The notification comes more than a year after the Atlanta-based homebuilder settled a Securities and Exchange Commission investigation into its financial statements.
Beazer Homes said in a regulatory filing Monday that SEC staff issued a so-called Wells notice to CEO Ian McCarthy. That means the staff intends to recommend civil charges against McCarthy for possible securities violations. Recipients of the notices can respond to the allegations before the commission decides on any enforcement action.
Beazer said McCarthy intends to respond to the notice, which is not a formal allegation nor a finding of wrongdoing.
Beazer said the SEC staff recommended action against McCarthy "to collect certain incentive compensation and other amounts allegedly due" under the Sarbanes-Oxley Act of 2002. The company's filing did not disclose how much compensation is involved, or other details about the disputed pay.
The company itself is not named in the notice. A Beazer representative did not immediately return messages seeking comment.

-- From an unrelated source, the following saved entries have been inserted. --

| Cs2 | -0.132 -0.029 0.039 | -0.123 -0.111 0.041 | -0.196 -0.093 0.090 | 0.000 0.001 0.002 | 0.004 -0.002 -0.004 |
| Cs3 | 0.016 -0.004 -0.047 | 0.062 0.152 -0.041 | 0.147 -0.006 0.003 | 0.004 -0.002 -0.006 | 0.000 0.001 0.001 |
| Au1 | 0.102 0.134 -0.164 | -0.089 -0.099 -0.086 | -0.248 -0.244 0.018 | -0.003 -0.004 0.001 | 0.002 0.003 -0.001 |
| Au2 | -0.020 -0.153 0.027 | 0.123 0.224 -0.088 | 0.116 -0.047 0.076 | 0.004 0.006 -0.002 | -0.001 -0.002 0.001 |
| Hg1 | -0.138 0.569 0.157 | -0.147 0.050 0.052 | -0.325 0.313 0.035 | 0.037 0.025 0.036 | -0.294 -0.202 -0.265 |
| Hg2 | 0.021 -0.040 -0.015 | 0.067 -0.013 -0.014 | 0.160 0.038 0.027 | -0.028 -0.004 -0.024 | 0.006 0.001 0.006 |
| Hg3 | 0.009 -0.126 0.359 | 0.034 -0.274 -0.013 | 0.030 0.200 -0.288 | 0.059 0.004 0.035 | 0.122 0.009 0.073 |
| Hg4 | -0.010 -0.175 -0.067 | -0.013 -0.292 0.380 | 0.045 0.144 0.010 | 0.043 0.004 0.027 | 0.018 0.002 0.012 |
| Hg5 | -0.011 0.057 -0.007 | -0.048 0.162 0.014 | -0.091 -0.133 0.088 | 0.203 0.029 0.050 | 0.113 0.016 0.026 |
| Hg6 | -0.035 -0.185 -0.016 | 0.024 0.330 -0.011 | 0.179 -0.113 -0.106 | -0.279 -0.174 -0.259 | 0.016 0.010 0.016 |
| Hg7 | -0.016 -0.064 0.045 | 0.015 0.119 -0.081 | 0.028 -0.125 0.090 | -0.012 -0.002 -0.010 | 0.016 0.002 0.009 |
| Hg8 | 0.049 -0.001 -0.118 | -0.031 -0.157 -0.012 | -0.011 0.085 -0.017 | 0.004 0.001 0.005 | -0.011 -0.001 -0.009 |
| Hg9 | 0.028 0.049 -0.121 | 0.000 0.061 -0.077 | 0.066 -0.069 0.011 | 0.022 0.003 0.015 | -0.017 -0.002 -0.015 |

The lowest mode of ordering F1-4 (P1), at 17 cm⁻¹ (A). Its kinetic energy and motion: Hg 63%, Cl 25%. The arrows give the atoms' displacements, much enlarged and seen along two edges of the cell. Those under 15% of the largest are left out.

The highest mode of ordering F1-4 (P1), at 360 cm⁻¹ (A). Its kinetic energy and motion: Cl 77%, Hg 23%; stretches Hg–Cl. The arrows give the atoms' displacements, much enlarged and seen along two edges of the cell. Those under 15% of the largest are left out.

#### Convergence and error bars

To test the settings, a mode was frozen in, by 0.03 Å for the atom that moves most, in both senses. The table has its normal coordinate Q in Å √amu, and the returned forces projected on it, in eV/(Å √amu). The frequency is 521.47 times the root of (F₋ − F₊)/2Q.

| Mode | k-mesh | Cutoff (eV) | Q | F₊ | F₋ | cm⁻¹ |
| --- | --- | --- | --- | --- | --- | --- |
| 115 cm⁻¹ (A) | 3×3×2 | 500 | 0.43286 | -0.021103 | 0.021051 | 115.07 |
| 115 cm⁻¹ (A) | 4×4×3 | 500 | 0.43286 | -0.021103 | 0.021051 | 115.07 |
| 115 cm⁻¹ (A) | 3×3×2 | 650 | 0.43286 | -0.021092 | 0.021052 | 115.06 |
| 360 cm⁻¹ (A) | 3×3×2 | 500 | 0.29607 | -0.143909 | 0.139960 | 361.06 |
| 360 cm⁻¹ (A) | 4×4×3 | 500 | 0.29607 | -0.143909 | 0.139959 | 361.06 |
| 360 cm⁻¹ (A) | 3×3×2 | 650 | 0.29607 | -0.143875 | 0.139951 | 361.03 |

So the mode at 115 cm⁻¹ (A) moves by 0.00 for the finer mesh, 0.01 for the higher cutoff, 0.02 for freezing the mode in place of single atoms and 0.02 for the noise in the force constants, which add in quadrature to ±0.1 cm⁻¹.

So the mode at 360 cm⁻¹ (A) moves by 0.00 for the finer mesh, 0.03 for the higher cutoff, 0.58 for freezing the mode in place of single atoms and 0.01 for the noise in the force constants, which add in quadrature to ±0.6 cm⁻¹.

The error bars are numerical, and rounded up. They leave out the functional's own error, which is usually the larger, and all effects of temperature.

#### Against the learned potential

The search for structures calculated the same modes in its learned interatomic potential, which is neither PET-MAD nor PET-OMat, and returned the frequencies in the last column.

| Place | DFT (cm⁻¹) | Potential (cm⁻¹) |
| --- | --- | --- |
| 1 | 17 | 12 |
| 2 | 19 | 15 |
| 3 | 20 | 17 |
| 4 | 22 | 20 |
| 5 | 23 | 21 |
| 6 | 24 | 21 |
| 7 | 25 | 23 |
| 8 | 25 | 24 |
| 9 | 26 | 25 |
| 10 | 27 | 25 |
| 11 | 29 | 28 |
| 12 | 30 | 29 |
| 13 | 31 | 30 |
| 14 | 34 | 31 |
| 15 | 34 | 33 |
| 16 | 35 | 34 |
| 17 | 36 | 34 |
| 18 | 36 | 35 |
| 19 | 36 | 37 |
| 20 | 38 | 37 |
| 21 | 39 | 38 |
| 22 | 41 | 39 |
| 23 | 41 | 40 |
| 24 | 42 | 41 |
| 25 | 42 | 41 |
| 26 | 44 | 42 |
| 27 | 45 | 44 |
| 28 | 46 | 45 |
| 29 | 46 | 45 |
| 30 | 47 | 46 |
| 31 | 47 | 47 |
| 32 | 49 | 48 |
| 33 | 51 | 49 |
| 34 | 53 | 50 |
| 35 | 53 | 51 |
| 36 | 54 | 51 |
| 37 | 55 | 53 |
| 38 | 56 | 54 |
| 39 | 57 | 56 |
| 40 | 58 | 57 |
| 41 | 59 | 58 |
| 42 | 61 | 60 |
| 43 | 63 | 62 |
| 44 | 65 | 64 |
| 45 | 67 | 65 |
| 46 | 67 | 66 |
| 47 | 70 | 68 |
| 48 | 71 | 69 |
| 49 | 71 | 71 |
| 50 | 74 | 73 |
| 51 | 75 | 75 |
| 52 | 77 | 76 |
| 53 | 78 | 78 |
| 54 | 81 | 81 |
| 55 | 82 | 81 |
| 56 | 83 | 82 |
| 57 | 86 | 84 |
| 58 | 86 | 86 |
| 59 | 91 | 88 |
| 60 | 92 | 90 |
| 61 | 92 | 91 |
| 62 | 93 | 92 |
| 63 | 94 | 92 |
| 64 | 95 | 94 |
| 65 | 97 | 95 |
| 66 | 99 | 96 |
| 67 | 100 | 100 |
| 68 | 103 | 102 |
| 69 | 105 | 103 |
| 70 | 105 | 104 |
| 71 | 107 | 106 |
| 72 | 109 | 106 |
| 73 | 110 | 109 |
| 74 | 112 | 110 |
| 75 | 113 | 110 |
| 76 | 115 | 112 |
| 77 | 117 | 115 |
| 78 | 119 | 116 |
| 79 | 119 | 116 |
| 80 | 120 | 118 |
| 81 | 121 | 120 |
| 82 | 123 | 122 |
| 83 | 124 | 122 |
| 84 | 126 | 124 |
| 85 | 129 | 126 |
| 86 | 130 | 128 |
| 87 | 132 | 129 |
| 88 | 133 | 131 |
| 89 | 135 | 133 |
| 90 | 136 | 134 |
| 91 | 138 | 136 |
| 92 | 139 | 137 |
| 93 | 140 | 138 |
| 94 | 142 | 138 |
| 95 | 142 | 140 |
| 96 | 143 | 141 |
| 97 | 145 | 142 |
| 98 | 148 | 146 |
| 99 | 150 | 147 |
| 100 | 150 | 150 |
| 101 | 156 | 153 |
| 102 | 157 | 154 |
| 103 | 157 | 156 |
| 104 | 160 | 160 |
| 105 | 164 | 163 |
| 106 | 166 | 168 |
| 107 | 169 | 169 |
| 108 | 171 | 171 |
| 109 | 175 | 174 |
| 110 | 180 | 179 |
| 111 | 265 | 286 |
| 112 | 270 | 290 |
| 113 | 275 | 295 |
| 114 | 279 | 299 |
| 115 | 288 | 310 |
| 116 | 296 | 319 |
| 117 | 299 | 319 |
| 118 | 302 | 321 |
| 119 | 306 | 322 |
| 120 | 313 | 328 |
| 121 | 317 | 331 |
| 122 | 321 | 336 |
| 123 | 327 | 343 |
| 124 | 328 | 343 |
| 125 | 332 | 345 |
| 126 | 332 | 346 |
| 127 | 336 | 349 |
| 128 | 340 | 360 |
| 129 | 351 | 372 |
| 130 | 354 | 376 |
| 131 | 356 | 378 |
| 132 | 360 | 383 |

Paired in order of frequency, the learned potential's 132 optical modes differ from DFT's by 8 cm⁻¹ in root mean square, and by 23 at most. Above 100 cm⁻¹ the potential is 0.8% lower at the median. Its lowest is 12 cm⁻¹ and its highest 383. Each method is on its own relaxed cell.

The optical frequencies at Γ of ordering F1-4 (P1), in the learned potential against DFT, paired in order of frequency and not by symmetry. An imaginary frequency is drawn as negative.

```
Our DFT code, r²SCAN+rVV10, a relaxation of the cell and the atoms: 45 atoms (P1 at rest), 3×3×2 k-points, 500 eV, 32 s on one NVIDIA GB200 GPU
Our DFT code, r²SCAN+rVV10, the forces and stress at rest: 45 atoms (P1 at rest), 3×3×2 k-points, 500 eV, 5 s on one NVIDIA GB200 GPU
Our DFT code, r²SCAN+rVV10, the forces of a displaced cell: 45 atoms (P1 at rest), 3×3×2 k-points, 500 eV, 5 s (median of 270 runs) on one NVIDIA GB200 GPU
Our DFT code, r²SCAN+rVV10, the forces of a frozen mode: 45 atoms (P1 at rest), 3×3×2 k-points, 500 eV, 5 s (median of 4 runs) on one NVIDIA GB200 GPU
Our DFT code, r²SCAN+rVV10, the forces of a frozen mode: 45 atoms (P1 at rest), 4×4×3 k-points, 500 eV, 8 s (median of 4 runs) on one NVIDIA GB200 GPU
Our DFT code, r²SCAN+rVV10, the forces of a frozen mode: 45 atoms (P1 at rest), 3×3×2 k-points, 650 eV, 6 s (median of 4 runs) on one NVIDIA GB200 GPU
Our DFT code, r²SCAN+rVV10, a relaxation of the cell and the atoms: 45 atoms (P1 at rest), 3×3×2 k-points, 500 eV, 49 s on one NVIDIA H100 GPU
Our DFT code, r²SCAN+rVV10, the forces and stress at rest: 45 atoms (P1 at rest), 3×3×2 k-points, 500 eV, 8 s on one NVIDIA H100 GPU
Our DFT code, r²SCAN+rVV10, the forces of a displaced cell: 45 atoms (P1 at rest), 3×3×2 k-points, 500 eV, 8 s (median of 270 runs) on one NVIDIA H100 GPU
Our DFT code, r²SCAN+rVV10, the forces of a frozen mode: 45 atoms (P1 at rest), 3×3×2 k-points, 500 eV, 8 s (median of 4 runs) on one NVIDIA H100 GPU
Our DFT code, r²SCAN+rVV10, the forces of a frozen mode: 45 atoms (P1 at rest), 4×4×3 k-points, 500 eV, 11 s (median of 4 runs) on one NVIDIA H100 GPU
Our DFT code, r²SCAN+rVV10, the forces of a frozen mode: 45 atoms (P1 at rest), 3×3×2 k-points, 650 eV, 10 s (median of 4 runs) on one NVIDIA H100 GPU
Our DFT code, r²SCAN+rVV10, a relaxation of the cell and the atoms: 45 atoms (P1 at rest), 3×3×2 k-points, 500 eV, 30 s on one NVIDIA GB200 GPU
Our DFT code, r²SCAN+rVV10, the forces and stress at rest: 45 atoms (P1 at rest), 3×3×2 k-points, 500 eV, 6 s on one NVIDIA GB200 GPU
Our DFT code, r²SCAN+rVV10, the forces of a displaced cell: 45 atoms (P1 at rest), 3×3×2 k-points, 500 eV, 5 s (median of 270 runs) on one NVIDIA GB200 GPU
Our DFT code, r²SCAN+rVV10, the forces of a frozen mode: 45 atoms (P1 at rest), 3×3×2 k-points, 500 eV, 5 s (median of 4 runs) on one NVIDIA GB200 GPU
Our DFT code, r²SCAN+rVV10, the forces of a frozen mode: 45 atoms (P1 at rest), 4×4×3 k-points, 500 eV, 8 s (median of 4 runs) on one NVIDIA GB200 GPU
Our DFT code, r²SCAN+rVV10, the forces of a frozen mode: 45 atoms (P1 at rest), 3×3×2 k-points, 650 eV, 7 s (median of 4 runs) on one NVIDIA GB200 GPU
```

### Limits

Only Γ was calculated, so these modes say nothing of distortions that enlarge the cell. They are harmonic, at 0 K.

Beazer said SEC staff did not allege "any lack of due care" by McCarthy in connection with the company's financial statements or other disclosures. Beazer noted that in another recent instance involving a CEO at a different company, the SEC maintained it did not need to allege misconduct by the executive to bring such an action.
Beazer did not admit or deny wrongdoing in September 2008 when it settled with the SEC after an investigation into the company's business practices in handling its financial statements. Beazer said the probe involved matters that were the subject of a previous investigation by the company's audit committee.
According to Beazer's 2007 annual report, the audit committee's investigation reviewed the company's mortgage origination business. The committee found that the company's mortgage origination practices related to certain loans violated some federal and state requirements. During the investigation, the audit committee also discovered accounting and financial reporting errors that required the company to restate certain financial results.
The SEC order instituting the settlement said in part that Beazer "fraudulently misstated certain of its quarterly and annual net come by intentionally managing its earnings."
In 2007, when the audit committee's investigation was under way, McCarthy received a compensation package valued at $3.2 million. More than half of it came from stock awarded to him as part of a bonus for his performance in 2006.
Beazer paid no fines or penalties under the settlement, but consented to a cease-and-desist order requiring future compliance with federal securities laws and regulations.
Shares of Beazer fell 36 cents, or 6.6 percent, to $5.13 in morning trading. The stock has ranged from 24 cents to $6.93 over the past year.